You are viewing a plain text version of this content. The canonical link for it is here.

Posted to user@spark.apache.org by Jeff Frylings <je...@oracle.com> on 2018/05/30 15:49:44 UTC

Blockmgr directories intermittently not being cleaned up

Intermittently on spark executors we are seeing blockmgr directories not being cleaned up after execution and is filling up disk. These executors are using Mesos dynamic resource allocation and no single app using an executor seems to be the culprit. Sometimes an app will run and be cleaned up and then on a subsequent run that same AppExecId will run and not be cleaned up. The runs that have left behind folders did not have any obvious task failures in the SparkUI during that time frame.

The Spark shuffle service in the ami is version 2.1.1
The code is running on spark 2.0.2 in the mesos sandbox.

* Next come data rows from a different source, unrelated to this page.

compound; functional; remark; result
non-crystalline (SnO2)0.772(Ga2O3)0.087(ZnO)0.141; r2SCAN+rVV10; "a learned potential made the glass; this method failed its lab check; its conductivities tend to be low"; vibrational thermal conductivity at 600 K in the Allen–Feldman model 0.920 W/mK
non-crystalline Ge16Te42Se29S13; r2SCAN+rVV10; "a learned potential made the glass; this method failed its lab check; its conductivities tend to be low"; "vibrational thermal conductivity at 100 K in the Allen–Feldman model 0.117 W/mK; vibrational thermal conductivity at 150 K in the Allen–Feldman model 0.121 W/mK; vibrational thermal conductivity at 200 K in the Allen–Feldman model 0.123 W/mK; vibrational thermal conductivity at 250 K in the Allen–Feldman model 0.124 W/mK; vibrational thermal conductivity at 400 K in the Allen–Feldman model 0.125 W/mK; vibrational thermal conductivity at 500 K in the Allen–Feldman model 0.125 W/mK"
non-crystalline Ge39Si11S50; r2SCAN+rVV10; "a learned potential made the glass; this method failed its lab check; its conductivities tend to be low"; vibrational thermal conductivity at 600 K in the Allen–Feldman model 0.247 W/mK
non-crystalline Zr0.7La0.3O1.345N0.336; r2SCAN+rVV10; "a learned potential made the glass; this method failed its lab check; its conductivities tend to be low"; vibrational thermal conductivity at 600 K in the Allen–Feldman model 0.982 W/mK
non-crystalline Si0.93Ba0.07O0.321N1.073; r2SCAN+rVV10; "a learned potential made the glass; this method failed its lab check; its conductivities tend to be low"; "vibrational thermal conductivity at 100 K in the Allen–Feldman model 0.407 W/mK; vibrational thermal conductivity at 150 K in the Allen–Feldman model 0.660 W/mK; vibrational thermal conductivity at 200 K in the Allen–Feldman model 0.857 W/mK; vibrational thermal conductivity at 250 K in the Allen–Feldman model 1.01 W/mK; vibrational thermal conductivity at 400 K in the Allen–Feldman model 1.27 W/mK; vibrational thermal conductivity at 500 K in the Allen–Feldman model 1.37 W/mK"
non-crystalline (Al2O3)0.481(HfO2)0.281(TiO2)0.237; r2SCAN+rVV10; "a learned potential made the glass; this method failed its lab check; its conductivities tend to be low"; vibrational thermal conductivity at 600 K in the Allen–Feldman model 1.43 W/mK
non-crystalline (In2O3)0.515(GeO2)0.288(ZnO)0.197; r2SCAN+rVV10; "a learned potential made the glass; this method failed its lab check; its conductivities tend to be low"; "vibrational thermal conductivity at 100 K in the Allen–Feldman model 0.434 W/mK; vibrational thermal conductivity at 150 K in the Allen–Feldman model 0.558 W/mK; vibrational thermal conductivity at 200 K in the Allen–Feldman model 0.642 W/mK; vibrational thermal conductivity at 250 K in the Allen–Feldman model 0.699 W/mK; vibrational thermal conductivity at 400 K in the Allen–Feldman model 0.786 W/mK; vibrational thermal conductivity at 500 K in the Allen–Feldman model 0.812 W/mK"
non-crystalline As50Sb14Se36; r2SCAN+rVV10; "a learned potential made the glass; this method failed its lab check; its conductivities tend to be low"; "vibrational thermal conductivity at 100 K in the Allen–Feldman model 0.132 W/mK; vibrational thermal conductivity at 150 K in the Allen–Feldman model 0.139 W/mK; vibrational thermal conductivity at 200 K in the Allen–Feldman model 0.143 W/mK; vibrational thermal conductivity at 250 K in the Allen–Feldman model 0.144 W/mK; vibrational thermal conductivity at 400 K in the Allen–Feldman model 0.146 W/mK; vibrational thermal conductivity at 500 K in the Allen–Feldman model 0.146 W/mK"
non-crystalline Sn15Ge20As30Te35; r2SCAN+rVV10; "a learned potential made the glass; this method failed its lab check; its conductivities tend to be low"; vibrational thermal conductivity at 600 K in the Allen–Feldman model 0.158 W/mK
non-crystalline (HfO2)0.584(SiO2)0.292(La2O3)0.124; r2SCAN+rVV10; "a learned potential made the glass; this method failed its lab check; its conductivities tend to be low"; "vibrational thermal conductivity at 100 K in the Allen–Feldman model 0.354 W/mK; vibrational thermal conductivity at 150 K in the Allen–Feldman model 0.476 W/mK; vibrational thermal conductivity at 200 K in the Allen–Feldman model 0.566 W/mK; vibrational thermal conductivity at 250 K in the Allen–Feldman model 0.631 W/mK; vibrational thermal conductivity at 400 K in the Allen–Feldman model 0.737 W/mK; vibrational thermal conductivity at 500 K in the Allen–Feldman model 0.771 W/mK"
non-crystalline (In2O3)0.408(SnO2)0.366(WO3)0.225; r2SCAN+rVV10; "a learned potential made the glass; this method failed its lab check; its conductivities tend to be low"; "vibrational thermal conductivity at 100 K in the Allen–Feldman model 0.398 W/mK; vibrational thermal conductivity at 150 K in the Allen–Feldman model 0.520 W/mK; vibrational thermal conductivity at 200 K in the Allen–Feldman model 0.605 W/mK; vibrational thermal conductivity at 250 K in the Allen–Feldman model 0.664 W/mK; vibrational thermal conductivity at 400 K in the Allen–Feldman model 0.757 W/mK; vibrational thermal conductivity at 500 K in the Allen–Feldman model 0.785 W/mK"
non-crystalline (SnO2)0.574(SiO2)0.205(MgO)0.195(Ga2O3)0.026; r2SCAN+rVV10; "a learned potential made the glass; this method failed its lab check; its conductivities tend to be low"; vibrational thermal conductivity at 600 K in the Allen–Feldman model 0.882 W/mK
non-crystalline (In2O3)0.315(Ga2O3)0.26(ZnO)0.425; r2SCAN+rVV10; "a learned potential made the glass; this method failed its lab check; its conductivities tend to be low"; vibrational thermal conductivity at 600 K in the Allen–Feldman model 0.859 W/mK
non-crystalline Si0.91Sr0.09O0.472N0.959; r2SCAN+rVV10; "a learned potential made the glass; this method failed its lab check; its conductivities tend to be low"; "vibrational thermal conductivity at 100 K in the Allen–Feldman model 0.406 W/mK; vibrational thermal conductivity at 150 K in the Allen–Feldman model 0.645 W/mK; vibrational thermal conductivity at 200 K in the Allen–Feldman model 0.829 W/mK; vibrational thermal conductivity at 250 K in the Allen–Feldman model 0.968 W/mK; vibrational thermal conductivity at 400 K in the Allen–Feldman model 1.22 W/mK; vibrational thermal conductivity at 500 K in the Allen–Feldman model 1.30 W/mK"
non-crystalline Ge11Te89; r2SCAN+rVV10; "a learned potential made the glass; this method failed its lab check; its conductivities tend to be low"; "vibrational thermal conductivity at 100 K in the Allen–Feldman model 0.131 W/mK; vibrational thermal conductivity at 150 K in the Allen–Feldman model 0.135 W/mK; vibrational thermal conductivity at 200 K in the Allen–Feldman model 0.136 W/mK; vibrational thermal conductivity at 250 K in the Allen–Feldman model 0.137 W/mK; vibrational thermal conductivity at 400 K in the Allen–Feldman model 0.138 W/mK; vibrational thermal conductivity at 500 K in the Allen–Feldman model 0.138 W/mK"
non-crystalline (HfO2)0.742(Nb2O5)0.145(Al2O3)0.113; r2SCAN+rVV10; "a learned potential made the glass; this method failed its lab check; its conductivities tend to be low"; vibrational thermal conductivity at 600 K in the Allen–Feldman model 1.03 W/mK
non-crystalline (La2O3)0.239(Ta2O5)0.21(TiO2)0.29(GeO2)0.261; r2SCAN+rVV10; "a learned potential made the glass; this method failed its lab check; its conductivities tend to be low"; "vibrational thermal conductivity at 100 K in the Allen–Feldman model 0.376 W/mK; vibrational thermal conductivity at 150 K in the Allen–Feldman model 0.502 W/mK; vibrational thermal conductivity at 200 K in the Allen–Feldman model 0.593 W/mK; vibrational thermal conductivity at 250 K in the Allen–Feldman model 0.658 W/mK; vibrational thermal conductivity at 400 K in the Allen–Feldman model 0.765 W/mK; vibrational thermal conductivity at 500 K in the Allen–Feldman model 0.799 W/mK"
non-crystalline Ge11As19Se70; r2SCAN+rVV10; "a learned potential made the glass; this method failed its lab check; its conductivities tend to be low"; "vibrational thermal conductivity at 100 K in the Allen–Feldman model 0.126 W/mK; vibrational thermal conductivity at 150 K in the Allen–Feldman model 0.133 W/mK; vibrational thermal conductivity at 200 K in the Allen–Feldman model 0.137 W/mK; vibrational thermal conductivity at 250 K in the Allen–Feldman model 0.138 W/mK; vibrational thermal conductivity at 400 K in the Allen–Feldman model 0.141 W/mK; vibrational thermal conductivity at 500 K in the Allen–Feldman model 0.141 W/mK"
non-crystalline (In2O3)0.385(HfO2)0.462(Ga2O3)0.154; r2SCAN+rVV10; "a learned potential made the glass; this method failed its lab check; its conductivities tend to be low"; vibrational thermal conductivity at 600 K in the Allen–Feldman model 0.879 W/mK
non-crystalline (HfO2)0.484(ZrO2)0.418(Y2O3)0.099; r2SCAN+rVV10; "a learned potential made the glass; this method failed its lab check; its conductivities tend to be low"; vibrational thermal conductivity at 600 K in the Allen–Feldman model 1.05 W/mK
non-crystalline (GeO2)0.75(Ta2O5)0.25; r2SCAN+rVV10; "a learned potential made the glass; this method failed its lab check; its conductivities tend to be low"; "vibrational thermal conductivity at 100 K in the Allen–Feldman model 0.333 W/mK; vibrational thermal conductivity at 150 K in the Allen–Feldman model 0.431 W/mK; vibrational thermal conductivity at 200 K in the Allen–Feldman model 0.495 W/mK; vibrational thermal conductivity at 250 K in the Allen–Feldman model 0.541 W/mK; vibrational thermal conductivity at 400 K in the Allen–Feldman model 0.622 W/mK; vibrational thermal conductivity at 500 K in the Allen–Feldman model 0.650 W/mK"
amorphous Al86Hf14 oxide; r2SCAN+rVV10; "a learned potential made the glass; this method failed its lab check; its conductivities tend to be low"; "vibrational thermal conductivity at 100 K in the Allen–Feldman model 0.451 W/mK; vibrational thermal conductivity at 150 K in the Allen–Feldman model 0.729 W/mK; vibrational thermal conductivity at 200 K in the Allen–Feldman model 0.950 W/mK; vibrational thermal conductivity at 250 K in the Allen–Feldman model 1.12 W/mK; vibrational thermal conductivity at 400 K in the Allen–Feldman model 1.40 W/mK; vibrational thermal conductivity at 500 K in the Allen–Feldman model 1.49 W/mK"
non-crystalline Si0.69Y0.31O0.738N0.738; r2SCAN+rVV10; "a learned potential made the glass; this method failed its lab check; its conductivities tend to be low"; vibrational thermal conductivity at 600 K in the Allen–Feldman model 1.04 W/mK
non-crystalline La0.54Hf0.46O1.368N0.241; r2SCAN+rVV10; "a learned potential made the glass; this method failed its lab check; its conductivities tend to be low"; vibrational thermal conductivity at 600 K in the Allen–Feldman model 0.845 W/mK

In a case where files are cleaned up the spark.log looks like the following
18/05/28 14:47:24 INFO ExternalShuffleBlockResolver: Registered executor AppExecId{appId=33d8fe79-a670-4277-b6f3-ee1049724204-8310, execId=95} with ExecutorShuffleInfo{localDirs=[/mnt/blockmgr-b2c7ff97-481e-4482-b9ca-92a5f8d4b25e], subDirsPerLocalDir=64, shuffleManager=org.apache.spark.shuffle.sort.SortShuffleManager}
...
18/05/29 02:54:09 INFO MesosExternalShuffleBlockHandler: Application 33d8fe79-a670-4277-b6f3-ee1049724204-8310 timed out. Removing shuffle files.
18/05/29 02:54:09 INFO ExternalShuffleBlockResolver: Application 33d8fe79-a670-4277-b6f3-ee1049724204-8310 removed, cleanupLocalDirs = true

In a case where files are not cleaned up we do not see the "MesosExternalShuffleBlockHandler: Application <appId> timed out. Removing shuffle files."

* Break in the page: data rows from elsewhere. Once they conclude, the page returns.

First-principles data

| formula | space group | system | method | remark | result |
|---|---|---|---|---|---|
| W3MoO12 | I4mm | +1.2% uniaxial strain along [100] | TASK | doubtful | absorption index k at 589 nm 0.190 |
| NiAuAl4 | P3m1, trigonal | at the lattice parameters of NiCuAl4 | r²SCAN | - | calculated VBM–CBM gap 0.0 eV |
| Rb2HfClBr5 | I4mm, tetragonal | - | GGA-PBEsol | - | volume per atom 33 A^3/atom |
| BaMg2Cu3 | P4/mmm, tetragonal | - | r²SCAN | - | DOS within ~0.2 eV of EF 0.487 states/eV per atom |
| V3B2 | P4/mbm, tetragonal | (001) in-plane biaxial strain of +1.6% | vdW-DF-cx | - | optical reflectance for 589 nm light 53.97 %; index of refraction n for 589 nm light 3.790; absorption index k at 589 nm 3.161; index of refraction n for 193 nm light 1.443; absorption index k at 193 nm 2.287 |
| TaNbW2Co8 | P3m1, trigonal | -1.5% uniaxial deformation along [1-100] | GGA-PBEsol | - | volume per atom 12 A^3/atom |
| Y2CrNiGe4 | Amm2, orthorhombic | - | SevenNet-0 (machine-learned potential) | not the ground state | ΔEf -0.6 eV per atom |
| Sn3Sb | I-42d | - | rMS-RPBEl | - | DOS within ~0.2 eV of EF 0.490 states/eV per atom |
| In4BAs3Sb2 | Cm, monoclinic | - | GGA-PBEsol | - | volume per atom 27 A^3/atom |
| HfZr5GaSb2 | Amm2, orthorhombic | (001) in-plane biaxial strain of -3% | AM05 | - | DOS within ~0.2 eV of EF 0.349 states/eV per atom |
| Ga6IrTeSe | P-62m | - | BEEF-vdW | doubtful | DOS within ~0.4 eV of EF 0.320 states/eV per atom |
| Pt8SeS7 | P1 | +1.6% uniaxial strain along [010] | HSE | - | a 6.402 Å; b-axis length 6.587 Å; c 6.610 Å; density 11.10 g/cm^3; mean distance to the closest neighbouring atom 2.325 Å; minimum first-shell distance around S 2.303 Å |
| CoNiCl6 | R3m, rhombohedral | - | BEEF-vdW | - | spin polarisation in the vicinity of the Fermi level 53.10 %; largest local spin magnetic moment μ_spin 0.813 Bohr magnetons |
| Pd5Ge | C2/m, monoclinic | - | r²SCAN | - | ΔEf -0.3 eV per atom |
| CoAg4Cu3 | P3m1, trigonal | - | SCAN+rVV10 | - | DOS within ~0.2 eV of EF 0.366 states/eV per atom; spin polarisation in the vicinity of the Fermi level -21.29 %; largest local spin magnetic moment μ_spin 1.858 Bohr magnetons |
| Mn2O3 | R-3, rhombohedral | - | PBEsol+SOC | - | net spin moment 1.6 μ_B/atom |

We are using this config when starting the job "--conf spark.worker.cleanup.enabled=true" but I believe this only pertains to standalone mode and we are using the mesos deployment mode. So I don't think this flag actually does anything.

Thanks,
Jeff
---------------------------------------------------------------------
To unsubscribe e-mail: user-unsubscribe@spark.apache.org

Re: Blockmgr directories intermittently not being cleaned up

Posted by tBoyle <th...@gmail.com>.

I'm experiencing the same behaviour with shuffle data being orphaned on disk
(Spark 2.0.1 with Spark streaming).

We are using AWS R4 EC2 instances with 300GB EBS volumes attached, most
spilled shuffle data is eventually cleaned up by the ContextCleaner within
10 minutes. We do not use the external shuffle service and also use mesos. 

Occasionally some shuffle files are never removed until the application is
gracefully shutdown or dies due to lack of disk space. I am confident the
orphaned shuffle data is not in use by any jobs after 5 minutes (batch
duration). Did you know of any possible causes of this shuffle data not
being cleaned and left orphaned on the disk?



--
Sent from: http://apache-spark-user-list.1001560.n3.nabble.com/

---------------------------------------------------------------------
To unsubscribe e-mail: user-unsubscribe@spark.apache.org

Re: Blockmgr directories intermittently not being cleaned up

Posted by Jeff Frylings <je...@oracle.com>.

The logs are not the problem; it is the shuffle files that are not being cleaned up.  We do have the configs for log rolling and that is working just fine.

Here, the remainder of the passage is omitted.